When I was kidnapped…!
I had one of the most painful experiences of my life when I was kidnapped. For around 20 days I was locked in a room which hardly had sunlight making its way inside. A complete silence 24/7 except a couple of seconds each day when some breads were thrown inside my cell by my captivator. I was like an animal locked in a cage, nowhere to look, nothing to hear and totally disassociated from the outside world.
After few days of complete perceptual isolation, I started displaying various abnormal behaviours. I could just see diffused light with no shape. I started having visual hallucinations and dream like disassociation. I was disoriented in time and space. I was unable to think logically and clearly. I totally lost my thinking and cognitive abilities. The frustration level rose to the stage that I started displaying hostility towards myself to the extent of causing physical injury to myself. The motor effects ranged from occasional tense pacing, restlessness and sense of inner tension with noise making, yelling, banging and assaultiveness at one extreme, to a kind of regressed, dissociated, withdrawn hypnoid and reverie-like state at the other.

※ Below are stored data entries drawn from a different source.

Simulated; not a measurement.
{"formula": "NaYbIrH6", "space_group": "F-43m", "property": "spin–orbit splittings at the band edges", "method": {"name": "r²SCAN with spin–orbit coupling", "program": "dft", "known_error": "In our tests on 11 semiconductors with no atom heavier than tellurium, r²SCAN's split-off energies were typically 5% under the measured ones (in Carrier and Wei, arXiv:cond-mat/0403409), while its gaps are usually too narrow, and its spin splittings have had only one test against measurement (Sakano et al., arXiv:1205.3005)."}, "notes": ["The bands, and so the gap, were made self-consistent with spin–orbit coupling, with no atom moved.", "The remaining notes are on the crystal's structure and ground state.", "r²SCAN binds trivalent Yb too weakly, by about 0.6 eV for each Yb atom beyond its usual error, and divalent YbCl₂ by 0.4, in our tests against measurement.", "r²SCAN puts ytterbium's filled 4f states too high, so the real gap may be much wider than r²SCAN's."], "values": {"r²SCAN_gap_without_the_coupling_eV": 0.07, "r²SCAN_gap_with_the_coupling_eV": 0.0}, "structure": {"cell": {"a": 7.128}, "sites": [["Na", "4a", 0, 0, 0], ["Yb", "4b", 0.5, 0.5, 0.5], ["Ir", "4c", 0.25, 0.25, 0.25], ["H", "24g", 0.0152, 0.25, 0.25]], "relaxed_in": "r²SCAN", "starting_structure": "a guess, made by putting other elements into another crystal's structure, and relaxing or resizing it with learned potentials"}, "ground_state": {"method": "r²SCAN", "program": "dft", "energy_above_hull_meV_per_atom": 0, "magnetic_order": "none"}, "notes_on_the_results": {"notes": ["With the coupling any gap is under 0.05 eV in this functional, so there are no band edges to tell of.", "The remaining notes are on the crystal's structure and ground state.", "Spin–orbit coupling takes the ground state's density of states at the Fermi level from 0.00 to 1.96 per eV per atom."]}, "run_times": {"this_property": ["r²SCAN+SOC single point with band energies (9 atoms, 7×7×7 k-mesh, with a search for the band edges over many further k-points): 8 s on 16 vCPUs (AMD EPYC)."]}}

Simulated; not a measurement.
{"formula": "CoC6O2N6H8", "space_group": "C2/m", "property": "magnetic ground state among collinear orders", "method": {"name": "r²SCAN+rVV10", "program": "dft", "known_error": "On insulators without a U in our tests, it told rightly whether a magnet has a net moment or is an antiferromagnet in 124 of 135, missed measured ordered moments by 0.4 μB on average, and gave an order to 9 of 22 that really have none. Its competing phases and elements may have used one too. Put on one zero, their energies agreed within 0.13 meV per atom in nine of ten, but about one magnetic run in fifty ended in another state."}, "notes": ["The moments are spins alone, and a site's is that within a sphere whose radius is about 0.4 of its atom's shortest bond.", "Without a U, the gap in r²SCAN+rVV10 of a compound with moments on an open d shell can be several times too narrow."], "caution": "Some of these results are doubtful; see the notes after them.", "values": {"magnetic_order": "ferromagnetic", "kind_of_order_is_decided_in_this_method": false, "net_moment_μB_per_formula_unit": 3.0, "magnetisation_T": 0.15, "site_moments_μB": {"Co": 2.59}, "list_of_orders": [{"order": "spins opposed in all of the Co–Co pairs at 6.36 Å and half at 6.96 Å", "energy_meV_per_magnetic_atom": -0.8}, {"order": "spins opposed in none of the Co–Co pairs at 6.36 Å and half at 6.96 Å", "energy_meV_per_magnetic_atom": -0.8}, {"order": "spins opposed in all of the Co–Co pairs at 6.36 Å and all at 6.96 Å", "energy_meV_per_magnetic_atom": 0.0}, {"order": "parallel spins", "energy_meV_per_magnetic_atom": 0}]}, "structure": {"cell": {"a": 11.84, "b": 7.31, "c": 6.358, "beta": 120}, "sites": [["Co", "2a", 0, 0, 0], ["C", "4i", 0.23, 0, 0.8824], ["C", "8j", 0.0838, 0.3456, 0.3516], ["O", "4i", 0.1853, 0, 0.0535], ["N", "4i", 0.3763, 0, 0.5326], ["N", "8j", 0.0533, 0.2012, 0.2634], ["H", "4i", 0.1444, 0, 0.7016], ["H", "4i", 0.2581, 0, 0.222], ["H", "8j", 0.2119, 0.3774, 0.0946]], "relaxed_in": "r²SCAN+rVV10", "starting_structure": "a measured one from the Crystallography Open Database"}, "ground_state": {"method": "r²SCAN+rVV10", "program": "dft", "energy_above_hull_meV_per_atom": 290}, "notes_on_the_results": {"notes": ["By their coarse meshes of k-points, the list's energies can be several meV off.", "The lowest orders that were compared lie within 1 meV per magnetic atom of each other, so in this method the crystal would order only below about 10 K, if at all, unless other pairs of spins couple more strongly.", "Its volume ends 6% smaller than in the measured structure from which it began. The calculation leaves out thermal and zero-point expansion.", "The magnetic order is undecided, since the lowest states are too close to rank with confidence. One of them has opposed spins and no net moment, and the values are for another.", "No state is clearly lower than this one, of those found from seven collinear starts. The list's distances and energies, per Co, are from rougher runs with fewer k-points, on the structure relaxed from parallel spins. With the full k-points, and relaxed only where that promised a gain, the best other state lies 0.8 meV per Co lower. That is so slight that parallel spins are shown by convention. The gap depends on the order: in r²SCAN+rVV10 and on the same k-points, another state, with opposed spins and no net moment, has a gap that is 0.27 eV wider. The list leaves out further states, from +0.1 up."]}}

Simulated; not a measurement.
{"formula": "TiTaCrRu", "space_group": "P4mm", "property": "orbital make-up of the electronic states", "method": {"name": "r²SCAN, with Löwdin's projections of the states", "program": "our DFT code", "known_error": "In our tests on 61 crystals, our DFT code and VASP agreed within 0.05 eV on a centre and 1 point on a share nine times in ten, but another choice of orbitals often changes a share by 10 to 60% of itself, and typically moves a centre by 0.1 eV, or by 0.3 for an early metal's d and 0.7 for a metal's p."}, "notes": ["Our DFT code projects the states on free atoms' orbitals, made orthogonal by Löwdin's method, and our own script averages over energy, so counts and shares are approximate.", "A shell's centre is the mean energy of the middle 80% of its filled states, over all its element's atoms, and its marks are the means around their 10% and 90% points. Its count includes its share of the bonds, so a formally empty shell has one too.", "Energies are from the Fermi level, and states are counted down to −12 eV, or −17 for Ti 3d, Ta 5d and Cr 3d. A shell may have gaps between its marks, so its centre is a mean and needn't be a level. Weight in a distant band can pull a mark far out, and the centre too.", "Densities of states are of both spins, and are converged to about 5%, except beside narrow peaks and in dips. Those at the Fermi level are averaged over about 0.1 eV, so beside a steep edge they take in its tail.", "The rest of the states lies in shells that aren't named, such as most elements' outer s, or in no orbital, as between the atoms. Most metals' empty p shells aren't projected on, so their neighbours' counts and shares take in part of that weight.", "These states are calculated without spin–orbit coupling, which would split Ta 5d.", "The remaining notes are on the crystal's structure and ground state.", "r²SCAN puts the magnetic metals Cr, Fe and Co too low in energy beside many of their compounds, so one that has been made can seem unstable, most of all where that element is among its competing phases.", "r²SCAN can give a metal moments that are too large, or that the real one lacks, and can choose the wrong order."], "structure": {"cell": {"a": 3.081, "c": 6.22}, "sites": [["Ti", "1a", 0, 0, 0], ["Ta", "1a", 0, 0, 0.4912], ["Cr", "1b", 0.5, 0.5, 0.2442], ["Ru", "1b", 0.5, 0.5, 0.7487]], "relaxed_in": "r²SCAN", "starting_structure": "a calculated one from the Alexandria database"}, "values": {"filled_shells": {"Ti 3d": {"electrons_per_atom": 2.8, "centre_eV": -1.85, "lower_mark_eV": -3.9, "upper_mark_eV": -0.4}, "Ta 5d": {"electrons_per_atom": 3.9, "centre_eV": -2.72, "lower_mark_eV": -4.6, "upper_mark_eV": -0.8}, "Cr 3d": {"electrons_per_atom": 5.2, "centre_eV": -1.56, "lower_mark_eV": -3.3, "upper_mark_eV": -0.5}, "Ru 4d": {"electrons_per_atom": 7.3, "centre_eV": -2.94, "lower_mark_eV": -4.5, "upper_mark_eV": -1.3}}, "states_at_the_fermi_level_per_eV_per_atom": 0.47, "mean_states_per_eV_per_atom_in_ranges_from_the_fermi_level": {"−1.5 to 0 eV": 1.11, "−0.3 to 0 eV": 0.62, "0 to 0.3 eV": 0.38, "0 to 1.5 eV": 0.63}, "shares_at_the_fermi_level_percent": {"Cr 3d": 35, "Ti 3d": 21, "Ta 5d": 15, "Ru 4d": 11, "the rest": 17}, "states_at_the_fermi_level_per_eV_per_atom_of_its_element": {"Ti 3d": 0.39, "Ta 5d": 0.29, "Cr 3d": 0.66, "Ru 4d": 0.21}}, "ground_state": {"method": "r²SCAN", "program": "our DFT code", "energy_above_hull_meV_per_atom": 78, "magnetic_order": "ferromagnetic"}, "notes_on_the_results": {"notes": ["Within 1.5 eV of the Fermi level the density of states, per eV and atom and averaged over about 0.1 eV, is highest (1.63) at −1.40 eV. Within 1.5 eV of the Fermi level it is lowest (0.30) at +0.35 eV."]}, "run_times": {"this_property": ["Our DFT code, r²SCAN single point with density of states (4 atoms, 864 k-points, 4,851-point k-mesh for the density of states, spin-polarised): 2.7 min on 4 vCPUs (Intel Xeon)."]}}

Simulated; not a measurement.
{"formula": "Ba2GeO2S2", "space_group": "P2_1/m", "property": "quasiparticle band gap", "method": {"name": "G₀W₀ from r²SCAN, without phonons or spin–orbit coupling, but for the values that name the coupling", "program": "dft", "known_error": "In our tests on 25 oxides such as SnO₂, CaO and LaAlO₃, G₀W₀ from r²SCAN missed 12 measured band gaps by 0.4 eV on average, either way, and lay 0.3 above 13 edges of absorption."}, "notes": ["For the gap with spin–orbit coupling, each band edge is moved as the coupling moves it in r²SCAN.", "Excitons absorb light below this gap: by some tens of meV in a covalent semiconductor, by up to several tenths of an eV in an oxide, and by 1 to 4 eV where molecular ions or separate groups, such as NO₂⁻ or VO₄³⁻, hold them.", "The DFT code gives the quasiparticle levels, and our own scripts extrapolate them in plane waves and k-points and interpolate them onto a denser mesh of k-points.", "Coordinates of k are in the reciprocal axes of the conventional cell."], "caution": "Some of these results are doubtful; see the notes after them.", "structure": {"cell": {"a": 6.651, "b": 6.207, "c": 8.037, "beta": 107.91}, "sites": [["Ba", "2e", 0.1878, 0.25, 0.0347], ["Ba", "2e", 0.2089, 0.25, 0.5516], ["Ge", "2e", 0.7728, 0.25, 0.1984], ["O", "4f", 0.0546, 0.5249, 0.7537], ["S", "2e", 0.5955, 0.25, 0.3875], ["S", "2e", 0.6207, 0.25, 0.914]], "relaxed_in": "r²SCAN", "starting_structure": "a calculated one from the Open Quantum Materials Database"}, "values": {"band_gap_eV": 4.89, "gap_type": "indirect, but nearly direct", "valence_top_at": "Γ", "conduction_bottom_at": "zone-boundary point k = (0.5, 0, 0)", "least_direct_gap_eV": 4.94, "least_direct_gap_at": "zone-boundary point k = (0.5, 0, 0)", "numerical_error_eV": 0.09, "quasiparticle_weight_at_valence_top": 0.78, "quasiparticle_weight_at_conduction_bottom": 0.83, "gap_between_the_same_states_in_r²SCAN_eV": 3.3, "gap_between_the_same_states_with_bare_exchange_eV": 10.4, "band_gap_with_spin_orbit_eV": 4.89, "least_direct_gap_with_spin_orbit_eV": 4.94}, "ground_state": {"method": "r²SCAN", "program": "dft", "energy_above_hull_meV_per_atom": 16, "band_gap_eV": 3.3, "magnetic_order": "none"}, "notes_on_the_results": {"notes": ["Other k-points, in another valley or along a flat band, lie so near an edge in energy that whether the gap is direct is too close to tell. Taken at face value, the valence band is 0.04 eV lower at the zone-boundary point k = (0.5, 0, 0) than at Γ.", "On 18 k-points, with the screening and the empty bands cut off at 100 eV, G₀W₀'s gap is an unconverged 4.67 eV. Extrapolating the mesh, from 12 and 18 points, changes that by 0.00 eV. Extrapolating the basis, by runs with harder PAW files and cutoffs of up to 260 eV on a coarser mesh, and by a remainder that is fitted to higher cutoffs in small cells, changes it by +0.22 eV. An edge lies between the mesh's points, where the correction is interpolated. The numerical error is about ±0.09 eV, mostly from interpolating between the mesh's k-points.", "Spin–orbit coupling changes r²SCAN's gap by under 0.02 eV."]}, "run_times": {"this_property": ["G₀W₀@r²SCAN quasiparticle energies with their ground state, 4 runs (14 atoms): from 15 s (2 k-points, 775 bands, 100 eV screening cutoff) to 51 s (12 k-points, 775 bands, 100 eV screening cutoff) on 4 vCPUs (Intel Xeon), summing to 2.4 min.", "G₀W₀@r²SCAN quasiparticle energies with their ground state, 2 runs (14 atoms): 26 s (18 k-points, 775 bands, 100 eV screening cutoff) and 2.3 min (2 k-points, 3,064 bands, 260 eV screening cutoff) on 16 vCPUs (Intel Xeon).", "r²SCAN single point with band energies (14 atoms, 30 k-points, bands at 9 k-points): 14 s on 4 vCPUs (Intel Xeon).", "r²SCAN+SOC single point with band energies (14 atoms, 30 k-points, with a search for the band edges over many further k-points): 21 s on 16 vCPUs (Intel Xeon).", "Together these used 60 vCPU-minutes."]}}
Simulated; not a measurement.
{"formula": "YRhSbO", "space_group": "P4/nmm", "property": "plasma frequency and Fermi velocity", "method": {"name": "r²SCAN", "program": "The DFT code and BoltzTraP2 26.3.1", "known_error": "In our tests on 28 metals, its plasma frequencies missed the measured ones by 13% in the median and were mostly too high, most of all in the magnets Fe and FeSn, at 1.7 and 2.6 times the measured."}, "notes": ["BoltzTraP2 interpolated the bands from 858 irreducible k-points. The sums over the Fermi surface are at 300 K, without spin–orbit coupling. The plasma frequency is Drude's, unscreened. All electrons are taken to have one mean free path λ, which isn't calculated. Correlations that make electrons heavier are left out."], "values": {"plasma_frequency_eV": 3.17, "rms_fermi_velocity_1e5_m_per_s": 4.18, "resistivity_times_mean_free_path_1e-16_ohm_m2": 22.5, "lowest_plasma_frequency_eV": 0.65, "highest_plasma_frequency_eV": 3.85, "resistivity_times_mean_free_path_along_best_axis_1e-16_ohm_m2": 15.3, "resistivity_times_mean_free_path_along_worst_axis_1e-16_ohm_m2": 444}, "structure": {"origin_choice": 2, "cell": {"a": 4.1, "c": 8.706}, "sites": [["Y", "2c", 0.25, 0.25, 0.3843], ["Rh", "2a", 0.75, 0.25, 0], ["Sb", "2c", 0.25, 0.25, 0.8214], ["O", "2b", 0.75, 0.25, 0.5]], "relaxed_in": "r²SCAN", "starting_structure": "a guess, made by putting other elements into a known structure and scaling its cell"}, "ground_state": {"method": "r²SCAN", "program": "dft", "energy_above_hull_meV_per_atom": 99, "magnetic_order": "none"}, "notes_on_the_results": {"notes": ["The plasma frequency is 3.85 eV in the ab plane and 0.65 along c, with a root mean square of 3.17. On their own k-mesh, these sums have 0.40 states per eV and atom at the Fermi level.", "The resistivity times λ is 15.3 × 10⁻¹⁶ Ω m² in the ab plane and 444 along c, with a harmonic mean of 22.5."]}, "run_times": {"this_property": ["r²SCAN single point with band energies, 2 runs (8 atoms, 294 k-points): 10 s (bands at 147 k-points) and 12 s (bands at 60 k-points) on 4 vCPUs (AMD EPYC).", "r²SCAN single point with band energies, 5 runs (8 atoms, 294 k-points): from 9 s (bands at 354 k-points) to 16 s (bands at 858 k-points) on 16 vCPUs (AMD EPYC), summing to 57 s.", "BoltzTraP2, band interpolation and Boltzmann transport, 4 runs (8 atoms, 4 bands): from 3 s (60 irreducible k-points) to 8 s (858 irreducible k-points) on 4 vCPUs (AMD EPYC), summing to 18 s.", "Together these used 18 vCPU-minutes."]}}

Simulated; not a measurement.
{"formula": "TiNiPdZn", "space_group": "I-4m2", "property": "Bader charges", "method": {"name": "r²SCAN, with Bader's analysis of the density", "program": "our DFT code", "known_error": "In our tests on over 100 crystals, our DFT code's and VASP's mean charges of an element differed by 0.01 e in the median, and by about 0.3 e at most, in perchlorates, where our DFT code's match a calculation with all the electrons."}, "notes": ["A Bader charge is not an oxidation state: in a salt it's usually smaller, and in an alloy it also counts how the atoms share the space.", "Our own script averages the atoms' charges, and gives any maximum of the density on a bond between two like atoms of a non-metal or metalloid to those atoms.", "Electrons between the atoms, as in an electride, count as an atom's unless the density has a maximum there."], "structure": {"cell": {"a": 3.845, "c": 7.262}, "sites": [["Ti", "2a", 0, 0, 0], ["Ni", "2c", 0, 0.5, 0.25], ["Pd", "2d", 0, 0.5, 0.75], ["Zn", "2b", 0, 0, 0.5]], "relaxed_in": "r²SCAN", "starting_structure": "a calculated one from the Alexandria database"}, "values": {"mean_charges_e": {"Ti": 1.44, "Ni": -0.5, "Pd": -0.96, "Zn": 0.02}, "mean_basin_volumes_Å3": {"Ti": 9.7, "Ni": 13.7, "Pd": 17.8, "Zn": 12.5}}, "ground_state": {"method": "r²SCAN", "program": "our DFT code", "energy_above_hull_meV_per_atom": 29, "magnetic_order": "none"}, "run_times": {"this_property": ["Our DFT code, r²SCAN single point with Bader charges (4 atoms, 3,888 k-points): 36 s on 4 vCPUs (AMD EPYC)."]}}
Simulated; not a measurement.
{"formula": "Ba2ZnSi2S7", "space_group": "C2/c", "property": "band gap", "method": {"name": "HSE06, without phonons or spin–orbit coupling, but for the values that name the coupling", "program": "dft", "known_error": "In our tests on 150 semiconductors to which it gave 1 to 4 eV, HSE06 missed the measured gap by 0.3 eV on average, and was up to about 1 eV too narrow in ionic ones."}, "notes": ["Coordinates of k are in the reciprocal axes of the conventional cell."], "structure": {"cell": {"a": 10.141, "b": 12.705, "c": 10.111, "beta": 112.51}, "sites": [["Ba", "8f", 0.2281, 0.0471, 0.4706], ["Zn", "4e", 0, 0.744, 0.25], ["Si", "8f", 0.1163, 0.2892, 0.1341], ["S", "4e", 0, 0.369, 0.25], ["S", "8f", 0.0241, 0.3694, 0.9356], ["S", "8f", 0.107, 0.1264, 0.1351], ["S", "8f", 0.1795, 0.143, 0.751]], "relaxed_in": "r²SCAN+rVV10", "starting_structure": "a guess, made by putting other elements into another crystal's structure, and relaxing or resizing it with learned potentials"}, "values": {"band_gap_eV": 3.9, "gap_type": "indirect", "valence_top_at": "zone-boundary point k = (0, 1, 0)", "conduction_bottom_at": "Γ", "least_direct_gap_eV": 3.94, "least_direct_gap_at": "Γ", "band_gap_with_spin_orbit_eV": 3.9}, "ground_state": {"method": "r²SCAN+rVV10", "program": "dft", "energy_above_hull_meV_per_atom": 12, "band_gap_eV": 3.16, "magnetic_order": "none"}, "notes_on_the_results": {"notes": ["Spin–orbit coupling doesn't change the gap in r²SCAN on this structure, and so is taken not to change HSE06's."]}, "run_times": {"this_property": ["HSE06 single point with band energies (24 atoms, 12 k-points, bands at 3 k-points): 32 s on 16 vCPUs (AMD EPYC).", "r²SCAN single point (24 atoms, 18 k-points): 14 s on 4 vCPUs (AMD EPYC).", "r²SCAN single point (24 atoms, 84 k-points): 14 s on 16 vCPUs (AMD EPYC).", "r²SCAN single point with band energies, 2 runs (24 atoms, 18 k-points): 11 s (bands at 19 k-points) and 15 s (bands at 59 k-points) on 16 vCPUs (AMD EPYC).", "r²SCAN+SOC single point with band energies (24 atoms, 18 k-points, with a search for the band edges over many further k-points): 28 s on 16 vCPUs (AMD EPYC).", "Together these used 28 vCPU-minutes.", "Of these, the runs added for a study of the band edges with spin–orbit coupling (methods run: r²SCAN, r²SCAN+SOC) used 19 vCPU-minutes.", "A calculation may also rest on runs that weren't added for it."]}}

I was emotionally ruined and ready to oblige any ways to ensure my freedom. I was reduced to a vegetative state where I could be brain washed and made to do any duty assigned. After twenty days of extreme torture, I was finally released unconditionally. However, those days left an indelible mark upon my personality. My sleep pattern remained disoriented for several months. A sense of low self-worth, shame and loneliness developed within myself. I suffered from mental depression and withdrew myself from social interactions. I kept on feeling as if I am all alone in this world. Loneliness had been my companion since that incident and now, I enjoy that.